I then realised that nginx does not behave accordingly.
So the file is directly delivered from cache without validating with the origin server. And thus the bad signature is not recognised and the user can download.
Question 1: Is there a way to make nginx honor must-revalidation headers in this context?
Here is my config file
proxy_cache_path /home/sbgag/cache keys_zone=MYZONE:10m inactive=365d max_size=10g;
server {
listen 80;
server_name test.mydomain.com;
location / {
proxy_pass http://s3-eu-west-1.amazonaws.com;
proxy_set_header Host s3-eu-west-1.amazonaws.com;
proxy_set_header X-Real-IP $remote_addr;
proxy_set_header X-Forwarded-For $proxy_add_x_forwarded_for;
proxy_cache_key "$request_filename";
more_set_headers "X-My-Proxy-Cache-Key $request_filename";
more_set_headers "X-My-Proxy-Cache-realpath_root $realpath_root";
more_set_headers "X-My-Proxy-Cache-uri $uri";
proxy_cache MYZONE;
proxy_cache_valid 200 365d;
proxy_cache_use_stale error timeout invalid_header updating http_500 http_502 http_503 http_504;
more_set_headers "X-AppServer $upstream_addr"; # Backend Server / Port
more_set_headers "X-AppServer-Status $upstream_status"; # Backend HTTP Status
more_set_headers "X-Cache $upstream_cache_status"; # HIT / MISS / BYPASS / EXPIRED
}
}
Also I found this changelog
*) Feature: the "proxy_cache_revalidate", "fastcgi_cache_revalidate", "scgi_cache_revalidate", and "uwsgi_cache_revalidate" directives.

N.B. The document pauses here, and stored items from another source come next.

Simulation summary

Calculations on Ti2MoAl2 in C2/m with DFT-r2SCAN yield a mean density of states in a window of roughly ±0.2 eV centred on EF of 0.655 states/eV per atom, a ħω_p (directional average) of 3.268 eV and a direction-averaged ρλ of 15.73 10⁻¹⁶ Ω m².
Calculations on RuCu3 in P-6m2 with vdW-DF-C09 yield a mean density of states in a window of roughly ±0.2 eV centred on EF of 0.758 states/eV per atom.
With DFT-PBEsol, we obtain for Ta3InC in Cmcm a mean density of states in a window of roughly ±0.2 eV centred on EF of 0.464 states/eV per atom.
With MS-PBEl, we obtain for CaAg2Sn3 in P6/mmm a mean density of states in a window of roughly ±0.2 eV centred on EF of 0.395 states/eV per atom.
With DFT (LDA), we obtain for Hf2SiC in P6_3/mmc a mean density of states in a window of roughly ±0.2 eV centred on EF of 0.308 states/eV per atom.
With DFT-r2SCAN, we obtain for Ba2CrTeO6 in Fm-3m a mean density of states in a window of roughly ±0.2 eV centred on EF of 0.116 states/eV per atom and a maximum local spin moment of 2.865 μ_B.
Calculations on HfNbSi2C4 in P3m1 (-2.25% biaxial strain in the (0001) plane, other dimensions held) with MS2 yield a mean density of states in a window of roughly ±0.2 eV centred on EF of 0.378 states/eV per atom.
With rev-vdW-DF2, we obtain for BaPdInAl2 in I4mm a mean density of states in a window of roughly ±0.2 eV centred on EF of 0.529 states/eV per atom.
With SOGGA11, we obtain for VMo3N4 in P-6m2 a mean density of states in a window of roughly ±0.2 eV centred on EF of 0.369 states/eV per atom.
With DFT-HSE06, we obtain for MgScPt2Ga2 in P-3m1 a mean density of states in a window of roughly ±0.2 eV centred on EF of 0.369 states/eV per atom.
With r2SCAN+SOC, we obtain for CaIrSn in P4/nmm (+3% biaxial strain in the (001) plane) a mean density of states in a window of roughly ±0.2 eV centred on EF of 0.568 states/eV per atom, an energy relative to the unstrained structure of 19.89 meV/atom and a mean in-plane stress σ∥ (positive = tensile) of 4.392 GPa.
With DFT-PBEsol, we obtain for TiMo2CN2 in P3m1 a mean density of states in a window of roughly ±0.2 eV centred on EF of 0.391 states/eV per atom, a spin polarisation of the electronic states near the Fermi level of -5.42 %, an isotropic shear modulus μ (Hill approximation) of 208.8 GPa, a VRH Young's modulus of 518.3 GPa, a stiffness matrix element C11 of 596.2 GPa and a stiffness matrix element C12 of 223.5 GPa.
Calculations on SrRhGa in P4/nmm (+0.75% biaxial strain in the (001) plane) with DFT-PBEsol yield a mean density of states in a window of roughly ±0.2 eV centred on EF of 0.294 states/eV per atom, an energy relative to the unstrained structure of 1.002 meV/atom and a mean in-plane stress σ∥ (positive = tensile) of 0.940 GPa.
With OFR2, we obtain for AgCu2Br4 in I-4 (on the lattice of AgCu2I4) a mean density of states in a window of roughly ±0.2 eV centred on EF of 1.193 states/eV per atom.
Calculations on YPdP in P63/mmc (+1% biaxial strain in the (0001) plane) with r2SCAN+rVV10 yield a mean density of states in a window of roughly ±0.2 eV centred on EF of 0.312 states/eV per atom, an energy relative to the unstrained structure of 2.713 meV/atom and a mean in-plane stress σ∥ (positive = tensile) of 2.443 GPa.
Calculations on WMoIrPt in Pmmm with DFT-PBEsol yield a mean density of states in a window of roughly ±0.2 eV centred on EF of 0.604 states/eV per atom, an avg. Fermi velocity vF of 4.863 10⁵ m/s, an isotropic shear modulus μ (Hill approximation) of 193.3 GPa, a VRH Young's modulus of 487.0 GPa, a VRH Poisson's ratio of 0.260 and a polycrystalline P-wave velocity of 5.640 km/s.
Calculations on Ti2Ru3PtAl2 in I-4m2 with DFT (LDA) yield a mean density of states in a window of roughly ±0.2 eV centred on EF of 0.087 states/eV per atom.
With r2SCAN+D3(BJ), we obtain for Zr3Cu4Ga2 in P-62m a mean density of states in a window of roughly ±0.2 eV centred on EF of 0.533 states/eV per atom.
Calculations on Cu7Ge in Fm-3m (+1.5% shear strain between [110] and [001]) with AM05 yield a mean density of states in a window of roughly ±0.2 eV centred on EF of 0.264 states/eV per atom, an energy relative to the unstrained structure of 0.962 meV/atom and a τ_shear of 1.680 GPa.
With DFT-HSE06, we obtain for HfMo3Ga2C2 in P3m1 a mean density of states in a window of roughly ±0.2 eV centred on EF of 0.330 states/eV per atom.
Calculations on Ba4PtP in P2/m (+1% biaxial strain in the (010) plane) with DFT-r2SCAN yield a mean density of states in a window of roughly ±0.2 eV centred on EF of 0.628 states/eV per atom.
Calculations on rock-salt InSe in Fm-3m (+2.25% biaxial strain in the (001) plane, other dimensions held) with DFT-r2SCAN yield a mean density of states in a window of roughly ±0.2 eV centred on EF of 0.487 states/eV per atom, an avg. Fermi velocity vF of 8.256 10⁵ m/s, an energy relative to the unstrained structure of 9.309 meV/atom and a mean in-plane stress σ∥ (positive = tensile) of 2.348 GPa.
With DFT-r2SCAN, we obtain for ZnNiP in F-43m a mean density of states in a window of roughly ±0.2 eV centred on EF of 0.513 states/eV per atom, an avg. Fermi velocity vF of 5.800 10⁵ m/s, a ħω_p (directional average) of 5.923 eV and a direction-averaged ρλ of 8.505 10⁻¹⁶ Ω m².
With DFT-r2SCAN, we obtain for AlBNP in Pmm2 (-1.2% uniaxial strain along [001]) a mean density of states in a window of roughly ±0.2 eV centred on EF of 0.148 states/eV per atom, a ħω_p (directional average) of 5.679 eV, a direction-averaged ρλ of 15.31 10⁻¹⁶ Ω m², an energy relative to the unstrained structure of 1.096 meV/atom, a tension-positive uniaxial stress of -2.513 GPa and an avg. Fermi velocity vF of 8.943 10⁵ m/s.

So I thought I play with it. After bringin my nginx up to the newest version I set my cache time to 0s. With 0s the file is never cached, so I set it to 1s.
This produces almost the behaviour I want. It causes the file to be re-validated on the server after 1s. It is then re validated with the signed url the user provided. If it is incorrect, then it fails. Also the file is not deleted, because nginx appears to delete the files not immediately but only when space is getting full. So even if the file timed out and even if another client supplied an invalid url, the next client with a valid url can download from the cache.
In the 1-second timefrime however everyone can download, but hta tis not really a concern to me.
Ok so this is almost what I want, what I do not like is that it is an ugly work around that is based on behaviour that is more accidental than funcitonal.
Question 2: Isnt there a better way?
What I would like best would be to pass requests to a validation script where I can validate the request with my own script in the backgorund. And only if that script returns successful, download is permittetd. And then making use of existing, proven nginx caching algorithms.
Maby even a rewrite rule would do. Rewriting to a script with a rewrite map and only outputting the url when the validation was a success.
Any input is appriciated!
I think what you are looking for is actually adding this:
proxy_cache_bypass $http_cache_control;
In this way sending a request with set Cache-Control:must-revalidate header will bypass the cache.